Watson Studio cloud provides a helper library, named project-lib for working with objects in your Cloud Object Storage instance. Take a look at this documentation for using the package in Python: https://dataplatform.cloud.ibm.com/docs/content/analyze-data/project-lib-python.html
For your specific question, get_files() should do what you need. This will return a list of all the files in your bucket, then you can do pattern matching to only keep what you need. Based on this filtered list you can then iterate and use get_file(file_name) for each file_name in your list.
To create a "folder" in your bucket, you need to follow a naming convention for files to create a "pseudo folder". For example, if you want to create a "data" folder of assets, you should prefix file names for objects belonging to this folder with data/.
The credentials in IBM Cloud Object Storage (COS) is at COS instance level, not at individual file level.
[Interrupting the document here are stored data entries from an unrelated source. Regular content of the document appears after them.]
compound; space group; method; result
AlNaAsH; P6₃mc; PBEsol; "Hill shear modulus 25.21 GPa; Young's modulus E in the Hill approximation 61.67 GPa; elastic tensor component C11 98.50 GPa; elastic tensor component C12 30.39 GPa; elastic tensor component C13 17.26 GPa"
BaAsSi; P-6m2; PET-OMat-S (machine-learned potential); "Hill shear modulus 14.41 GPa; Young's modulus E in the Hill approximation 38.75 GPa; elastic tensor component C11 55.66 GPa; elastic tensor component C12 45.10 GPa; elastic tensor component C13 26.00 GPa; elastic tensor component C33 69.30 GPa"
In2Al2AsBi3; P3m1; PBEsol; "Hill shear modulus 19.51 GPa; Young's modulus E in the Hill approximation 50.88 GPa; elastic tensor component C11 70.82 GPa; elastic tensor component C12 33.39 GPa; elastic tensor component C13 23.55 GPa; elastic tensor component C33 87.39 GPa"
CuCsSe; Cmcm; PBEsol; "Hill shear modulus 6.26 GPa; Young's modulus E in the Hill approximation 16.62 GPa; νH 0.328; speed of sound (longitudinal, polycrystalline) 2.379 km s⁻¹; isotropic aggregate VS 1.203 km s⁻¹"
Q: What does DFT-LDA give for a 2D slab of ordered InSe0.5S0.5 (R3m, No. 160) (1-layer slab) (remark: doubtful)?
A: The electron affinity χ is 4.64 eV.

Q: What does DFT-LDA give for La2In9Ga3 (Cm) (remark: doubtful)?
A: The N(E) within ~0.4 eV of EF is 0.218 states/eV per atom.

Q: What does DFT (PBEsol) give for the (110) face of chalcopyrite CuAlSe2 (film 7.9 angstroms in thickness)?
A: The electron affinity χ is 4.04 eV.

Q: What does DFT (PBEsol) give for a H-for-O substitution (site 3 of 3) in Nb2O5 (Pbam, No. 55) (1 of 20 replaced)?
A: The calculated largest Eg near the Fermi energy is 2.447 eV and the calculated energy gap between occupied and unoccupied states is 0.000 eV.
Experimentally, undoped Nb2O5 (phase not stated) has a band gap of 3.48 eV.

Q: What does r²SCAN+D3(BJ) give for a neutral Ag vacancy in Ag3Cd (P63/mmc, No. 194) (simulation box of 24 atoms) (remark: doubtful)?
A: The N(E) within ~0.4 eV of EF is 0.316 states/eV per atom.

Task: estimate the r²SCAN+D3(BJ) result for a 2D slab of MgAl2H8 (P-3m1, No. 164) (1-layer slab).
Answer: cleaving energy 0.39 J m⁻²

Q: What does optB88-vdW give for the (001) surface of rock-salt ZrN (Fm-3m) (6.9 Å film)?
A: The N(E) within ~0.2 eV of EF is 0.374 states/eV per atom.

Q: What does MACE-MPA-0 (machine-learned potential) give for a Ti-for-Ta substitution in ordered Ta0.5Nb0.5Co3 (P4/mmm, No. 123) (1 of 4 replaced)?
A: The energy of substitution is -0.11 eV.

Task: estimate the DFT (PBEsol) result for a Cd-for-Ga substitution in GaN (P63mc, No. 186) ((0001)-oriented, in-plane biaxial strain of +4.5%, 1 of 18 sites doped) (remark: doubtful: the moment doesn't fit the electron count, so bands are partly filled on this k-mesh).
Answer: total magnetization of the cell 0.823 μ_B and maximum spin magnetic moment on a single atom 0.086 μ_B

Q: What does DFT (PBEsol) give for the (100) face of SrAl4 (I4/mmm, No. 139) (film 4.4 angstroms in thickness)?
A: The nearest-neighbor distance averaged over all atoms is 2.815 Å, the extent of the slab's atomic coordinates along the surface normal is 2.446 Å and the shortest nearest-neighbor distance is 2.644 Å.

Task: estimate the DFT (PBE) result for a Si-for-Sb substitution (next to 4 Cu and 8 Ni) in Ni3Cu3Sb2 (P-4m2, No. 115) (x_Si = 25%).
Answer: N(E) within ~0.4 eV of EF 0.557 states/eV per atom

Task: estimate the HSE06@PBE result for a 2D slab of ordered InTe0.25Se0.5S0.25 (Cm, No. 8) (2-layer-thick film) (remark: doubtful).
Answer: electron affinity χ 4.07 eV

Task: estimate the HSE06@PBE result for BaSrH3NO6 (P-6, No. 174).
Answer: calculated energy band gap 4.84 eV

Q: What does RPBE give for HfTa2NbC4 (P-1, No. 2)?
A: The N(E) within ~0.4 eV of EF is 0.310 states/eV per atom.

Task: estimate the SevenNet-0+D3(BJ) (machine-learned potential) result for a 2D slab of ordered BiSbSe0.5Te2.5 (C2/m, No. 12) (3-layer-thick film).
Answer: cleaving energy 0.40 J m⁻²

Task: estimate the r2SCAN meta-GGA result for Sn2S3Se (Imm2).
Answer: calculated largest Eg near the Fermi energy 1.041 eV and calculated energy gap between occupied and unoccupied states 1.041 eV

Q: What does rev-vdW-DF2 give for Ga2AlNAs2 (I-4m2, No. 119)?
A: The volume per atom is 19.1 Å³/atom.

Task: estimate the DFT (PBEsol) result for the (110) face of Mn2CoPd (P4/mmm, No. 123) (film 4.1 angstroms in thickness).
Answer: work function 4.74 eV

Q: What does DFT (PBEsol) give for a neutral Cu vacancy (next to 4 Al and 4 Cu) in β1-Cu3Al (Fm-3m) (32-atom cell)?
A: The N(E) within ~0.4 eV of EF is 0.289 states/eV per atom.

Task: estimate the DFT (PBE) result for the (11-20) surface of TiWN (P3m1) (7.5 Å film).
Answer: surface energy γ 2.66 J m⁻²

Task: estimate the DFT (PBE) result for the (11-20) face of Ag2Cu3Cl4Br (R3m, No. 160) (film 5.9 angstroms in thickness).
Answer: electron affinity χ 4.17 eV

Q: What does DFT (PBE) give for Fe2CoNiAl4 (P4/mmm)?
A: The volume per atom is 11.8 Å³/atom.

Task: estimate the DFT (PBEsol) result for FeB-type TiSi (Pnma, No. 62).
Answer: N(E) within ~0.2 eV of EF 0.300 states/eV per atom

Q: What does DFT (PBE) give for monoclinic Ga2S3 (Cc) (remark: doubtful)?
A: The ν (Hill average) is 0.204.

Q: What does DFT (PBE) give for the (11-20) face of WC-type MoN (P-6m2, No. 187) (film 7.2 angstroms in thickness)?
A: The work function is 4.32 eV.
Experimentally, MoN (phase not stated) has a work function of 5.33 eV (capacitor top electrode material).

Q: What does DFT (PBEsol) give for Ga substituting for Si in alpha-quartz SiO2 (P3121) (1 in 9)?
A: The total magnetization of the cell is 1 μ_B and the maximum spin magnetic moment on a single atom is 0.146 μ_B.

Q: What does DFT (PBE) give for NaLiTaNbO6 (R3)?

Each COS instance can have any number of buckets with each bucket containing files.
You can get the credentials for the COS instance from Bluemix console.
https://console.bluemix.net/docs/services/cloud-object-storage/iam/service-credentials.html#service-credentials
You can use boto3 python package to access the files.
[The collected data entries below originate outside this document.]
Calculated properties

Q: What does r2SCAN+rVV10 on rev-vdW-DF2 geometries give for an ordered monolayer of the phosphonic acid C8H19O3P (R-PO(OH)2 → RPO3* + H2, R = octyl) on clean Cu(111) (packing density 4.55 molecules/nm², 1 per supercell) (remark: this kind of calculation missed its lab check; such changes were mostly too negative)?
A: The Φ_coated − Φ_uncoated is -1.18 eV.

Task: estimate the r2SCAN+rVV10 on rev-vdW-DF2 geometries result for an ordered monolayer of the aminosilane C22H49NSi (O-H* + R-SiMe2(NMe2) → O-SiMe2R* + HNMe2, R = octadecyl) on 4H-SiC(0001), with one OH on each top Si atom (packing density 3.05 molecules/nm², 1 per supercell) (remark: this kind of calculation missed its lab check; on the hexagonally stacked one of this polytype's two terraces; such changes were mostly too negative).
Answer: work function shift ΔΦ on coating (vacuum-level step, excluding band bending) -0.42 eV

Simulation summary

According to DFT-r2SCAN, Al8P7As (space group P3m1) has a V/N of 20.8 Å³/atom. At the DFT (LDA) level, LiYAuAl (space group F-43m) shows a reciprocal of the direction-averaged inverse hole effective mass of 0.355 mₑ, a Voigt–Reuss–Hill shear modulus of 48.22 GPa, a Young's modulus (Voigt–Reuss–Hill average) of 123.9 GPa, an elastic stiffness constant C11 of 142.9 GPa and an elastic stiffness constant C12 of 72.15 GPa. According to DFT-PBEsol, LaLuCu₂O₂Se₂ (space group P4mm) (-2.4% axial strain along [100] at fixed cross-section) (remark: without LO-TO splitting) has an ω_max(Γ) of 510 cm-1. At the HISS level, Cs₂KRbSeS (space group I2₁2₁2₁) shows a Voigt–Reuss–Hill shear modulus of 5.67 GPa, a Young's modulus (Voigt–Reuss–Hill average) of 15.19 GPa, a frequency of the highest optical mode at Γ in the computed cell of 159.2 cm-1, a Cs₂KRbS₂–Cs₂KRbSe₂ mixing energy (P4̄m2 endmembers as reference) of 2.288 meV atom⁻¹, a VRH Poisson's ratio of 0.341 and a polycrystalline longitudinal elastic wave velocity vl of 2.699 km s⁻¹. According to optB88-vdW, La₄PAsSb₂ (space group P2/m) (uniaxial [001] strain of +1%) has a density of states within about 0.2 eV of the Fermi energy of 0.117 states/eV per atom. According to DFT-HSE06, stannite Cu2ZnSiTe4 (space group I-42m) has a softest optical mode frequency at q = 0 (negative if unstable) of 55.73 cm-1. According to MN12-L, LaOBr (space group P4/nmm) has a calculated Eg (direct) of 4.590 eV. When it is measured, the band gap is 5.35 eV (powder, diffuse reflectance). At the DFT-HSE06 level, zinc-blende ZnSe (space group F-43m) (+3% uniaxial strain along [001]) shows a calculated band gap of 2.33 eV. Experimentally, unstrained ZnSe (zincblende, F-43m) has a band gap of 2.67 eV. At the DFT-PBEsol level, W₂SiP (space group P4mm) shows a ρ × λ (directional average) of 13.17 10⁻¹⁶ Ω m², a basal-plane ρλ of 13.56 10⁻¹⁶ Ω m², a ρλ along the c-axis of 12.45 10⁻¹⁶ Ω m², a VRH Poisson's ratio of 0.222, a polycrystalline longitudinal elastic wave velocity vl of 6.145 km s⁻¹ and a transverse acoustic velocity vT in polycrystalline form of 3.675 km s⁻¹. According to DFT-HSE06, W₂Pt₃ (space group I4/mmm) has a V/N of 15.2 Å³/atom. According to PBEsol0, rock-salt GeSe (space group Fm3̄m) (remark: doubtful: the k-points may have missed a band edge, or a crossing of bands) has a calculated Eg (direct) of 0.776 eV. Measurements on GeSe (orthorhombic layered, Pnma) find a smallest direct gap of 1.21 eV (300 K, photoreflectance). According to DFT-r2SCAN, MgZnO₂ (space group P3m1) (+2% (0001) biaxial strain) has a total energy per atom referenced to zero strain of 5.613 meV atom⁻¹ and a mean in-plane normal stress in the tension-positive convention of 3.656 GPa. At the PET-OMAD-S (machine-learned potential) level, Na₂CuSiS₂Se₂ (space group Fmm2) shows a V/N of 23.2 Å³/atom. At the PET-OMat-S (machine-learned potential) level, MgZnSe₂ (space group R3m) shows a V/N of 25.3 Å³/atom. At the DFT-PBEsol level, CsRbS (space group P6₃/mmc) shows an average electron effective mass of 0.27 mₑ. At the HISS+SOC level, W₂SiGe₃ (space group Amm2) shows a V/N of 14.3 Å³/atom. According to rVV10, HBiS₂ (space group C2/m) has a V/N of 23.9 Å³/atom. According to DFT-HSE06, Ti₃Fe₂Ga (space group P4/mmm) has a density of states within about 0.2 eV of the Fermi energy of 0.299 states/eV per atom, a Voigt–Reuss–Hill shear modulus of 100.2 GPa, a Young's modulus (Voigt–Reuss–Hill average) of 252.4 GPa, an elastic stiffness constant C11 of 325.8 GPa, an elastic stiffness constant C12 of 80.08 GPa and an elastic stiffness constant C13 of 137.5 GPa. According to DFT-r2SCAN, Al3GaO6 (space group Pc) has a V/N of 8.6 Å³/atom. At the DFT-PBEsol level, Cs₂BaMnBr₆ (space group P3̄m1) (keeping the Cs₂SrMnBr₆ lattice) (remark: without LO-TO splitting) shows an ω_max(Γ) of 192 cm-1. At the DFT-r2SCAN level, Ti2Zr4B3C (space group C2) (on the lattice of Hf2Zr4B3C) shows a softest optical mode frequency at q = 0 (negative if unstable) of 139.4 cm-1. According to DFT-PBEsol, Pb₂CGe (space group P6₃mc) has a ΔHf of 1.05 eV/atom. At the PET-MAD-S 1.6 (machine-learned potential) level, Cd₂GeTe₄ (space group I4̄) shows a bulk elastic modulus of 28 GPa. According to PBEsol+DMFT, NbAgCo₄ (space group F4̄3m) has a maximum dynamically screened moment of a d shell in the paramagnetic state of 0.441 Bohr magnetons, a largest instantaneous d-shell magnetic moment of 1.759 Bohr magnetons and a m*/m_band of 1.737.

https://boto3.amazonaws.com/v1/documentation/api/latest/index.html
import boto3
s3c = boto3.client('s3', endpoint_url='XXXXXXXXX',aws_access_key_id='XXXXXXXXXXX',aws_secret_access_key='XXXXXXXXXX')
s3.list_objects(Bucket=bucket_name, Prefix=file_path)
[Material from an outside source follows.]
Simulation summary

| Crystal | Space group | Method | Result |
|---|---|---|---|
| triclinic NaBi3O2(AsO4)2 | P1 | HSE06 hybrid DFT | calculated smallest direct gap 4.04 eV; calculated Eg^SOC 3.61 eV; calculated direct band gap with SOC 3.62 eV |
| rhombohedral Sr6CaHf(BO3)6 | R-3 | GW (G₀W₀@r²SCAN) | calculated smallest direct gap 7.72 eV; QP weight at the VBM 0.79; quasi-particle pole strength at the conduction band bottom 0.85; calculated Eg^SOC 7.65 eV; calculated direct band gap with SOC 7.69 eV |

s3c.download_file(Filename=filename, Bucket=bucket, Key=objectname)
s3c.upload_file(Filename=filename, Bucket=bucket, Key=objectname)
There's probably a more pythonic way to write this but here is the code I wrote using project-lib per the answer provided by #Greg Filla
files = [] # List to hold data file names
# Get list of all file names in storage bucket
all_files = project.get_files() # returns list of dictionaries
# Create list of file names to load based on prefix
for f in all_files:
if f['name'][:3] == DataFile_Prefix:
files.append(f['name'])
print ("There are " + str(len(files)) + " data files in the storage bucket.")